EXERCISE DIRECTIONS
Use the comments on studies and the classics to answer these questions.
(a) In which field is interdisciplinarity said to be most common these days?
(b) Which language does one commenter wish to know more of?
(c) For whom is something called "a rather obvious IQ test"?

BTW, my reading of the academic press suggests that unis pay mere lip service to interdisciplinarity, a hallmark of "studies." Interdisciplinarity, most common in the sciences these days, is hard to administer.

I wish I knew more Greek to know what my MDs are saying.
It wouldn't help. Their pronunciation is barbarous, barbarous.

"Do people who have studied the classics really understand the modern world better than people who have not? In my experience, it's the reverse, if anything."

Bingo, and that's half the point. The other half is that it's all a coded way of incanting the age-old core verity of "Western" "civilization": We, the elites (meaning both we whiteys and we rich people within the whitey population) are deserving, better, two-legged vessels of greatness, if not perfection.

It's quite comical, actually, a rather obvious IQ test for the aspiring Gold Souljers.

DATASET EXCERPT
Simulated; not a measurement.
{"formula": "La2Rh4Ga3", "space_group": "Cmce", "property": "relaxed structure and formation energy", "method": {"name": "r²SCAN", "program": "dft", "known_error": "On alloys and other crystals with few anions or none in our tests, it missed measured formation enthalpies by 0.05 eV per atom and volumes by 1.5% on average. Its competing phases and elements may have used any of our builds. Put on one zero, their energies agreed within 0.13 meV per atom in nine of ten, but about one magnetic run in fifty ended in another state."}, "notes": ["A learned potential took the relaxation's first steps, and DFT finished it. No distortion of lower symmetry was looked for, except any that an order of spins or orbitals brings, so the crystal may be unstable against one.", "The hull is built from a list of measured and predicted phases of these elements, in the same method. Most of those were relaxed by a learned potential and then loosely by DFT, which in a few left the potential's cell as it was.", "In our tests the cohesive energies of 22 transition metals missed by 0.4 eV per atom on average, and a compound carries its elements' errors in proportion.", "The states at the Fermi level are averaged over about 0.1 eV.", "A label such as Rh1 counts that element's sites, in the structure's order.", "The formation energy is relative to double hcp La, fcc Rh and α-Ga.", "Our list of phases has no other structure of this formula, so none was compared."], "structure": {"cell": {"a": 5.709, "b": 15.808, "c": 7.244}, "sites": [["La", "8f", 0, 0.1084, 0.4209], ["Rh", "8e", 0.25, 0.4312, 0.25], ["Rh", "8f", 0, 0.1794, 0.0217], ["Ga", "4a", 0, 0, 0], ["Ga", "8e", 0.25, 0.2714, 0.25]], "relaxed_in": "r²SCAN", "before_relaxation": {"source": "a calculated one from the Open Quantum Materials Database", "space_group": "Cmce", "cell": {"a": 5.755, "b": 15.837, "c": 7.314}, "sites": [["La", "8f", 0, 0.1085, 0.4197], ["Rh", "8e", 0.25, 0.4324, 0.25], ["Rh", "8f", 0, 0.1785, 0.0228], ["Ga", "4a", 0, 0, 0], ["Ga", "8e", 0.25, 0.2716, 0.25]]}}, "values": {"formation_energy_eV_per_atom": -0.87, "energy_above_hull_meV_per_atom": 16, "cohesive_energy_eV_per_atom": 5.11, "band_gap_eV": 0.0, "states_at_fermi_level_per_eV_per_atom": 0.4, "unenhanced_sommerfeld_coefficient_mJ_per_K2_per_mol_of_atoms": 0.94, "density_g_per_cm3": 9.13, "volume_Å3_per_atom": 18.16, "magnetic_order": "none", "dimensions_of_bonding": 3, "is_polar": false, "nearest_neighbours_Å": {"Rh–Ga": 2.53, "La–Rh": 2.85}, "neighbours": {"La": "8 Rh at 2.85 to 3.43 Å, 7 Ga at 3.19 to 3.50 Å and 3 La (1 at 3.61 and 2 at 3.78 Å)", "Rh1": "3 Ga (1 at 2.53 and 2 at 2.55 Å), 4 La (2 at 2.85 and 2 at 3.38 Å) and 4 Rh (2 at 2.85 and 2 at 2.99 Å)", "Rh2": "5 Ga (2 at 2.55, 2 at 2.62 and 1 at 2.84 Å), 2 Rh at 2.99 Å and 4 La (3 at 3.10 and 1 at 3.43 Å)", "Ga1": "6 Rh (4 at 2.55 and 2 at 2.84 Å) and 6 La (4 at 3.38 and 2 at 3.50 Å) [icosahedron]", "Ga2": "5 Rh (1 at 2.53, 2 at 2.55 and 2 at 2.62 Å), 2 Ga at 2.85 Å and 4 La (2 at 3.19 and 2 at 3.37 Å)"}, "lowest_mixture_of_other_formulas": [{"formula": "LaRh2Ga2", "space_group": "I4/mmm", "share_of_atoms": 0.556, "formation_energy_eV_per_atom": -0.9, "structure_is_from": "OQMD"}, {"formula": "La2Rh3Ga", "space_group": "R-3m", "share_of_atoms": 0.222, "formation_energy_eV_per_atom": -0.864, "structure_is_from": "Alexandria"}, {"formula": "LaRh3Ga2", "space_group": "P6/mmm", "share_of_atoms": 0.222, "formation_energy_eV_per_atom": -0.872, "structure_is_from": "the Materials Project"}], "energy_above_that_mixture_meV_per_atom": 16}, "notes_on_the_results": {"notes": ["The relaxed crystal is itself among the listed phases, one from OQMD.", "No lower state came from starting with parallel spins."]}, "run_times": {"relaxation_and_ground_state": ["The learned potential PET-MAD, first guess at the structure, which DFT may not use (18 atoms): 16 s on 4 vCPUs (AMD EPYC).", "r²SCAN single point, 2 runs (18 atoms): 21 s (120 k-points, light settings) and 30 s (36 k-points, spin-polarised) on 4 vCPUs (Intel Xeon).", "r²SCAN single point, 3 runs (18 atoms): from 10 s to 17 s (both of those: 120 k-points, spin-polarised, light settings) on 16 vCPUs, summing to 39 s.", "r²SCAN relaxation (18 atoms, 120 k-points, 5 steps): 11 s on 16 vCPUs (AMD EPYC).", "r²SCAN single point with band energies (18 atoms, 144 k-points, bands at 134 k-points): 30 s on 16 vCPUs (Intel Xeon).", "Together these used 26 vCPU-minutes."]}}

SOLUTION BELOW
(a) It is said to be most common in the sciences.
(b) The commenter wishes to know more Greek.
(c) It is called that for the aspiring Gold Souljers.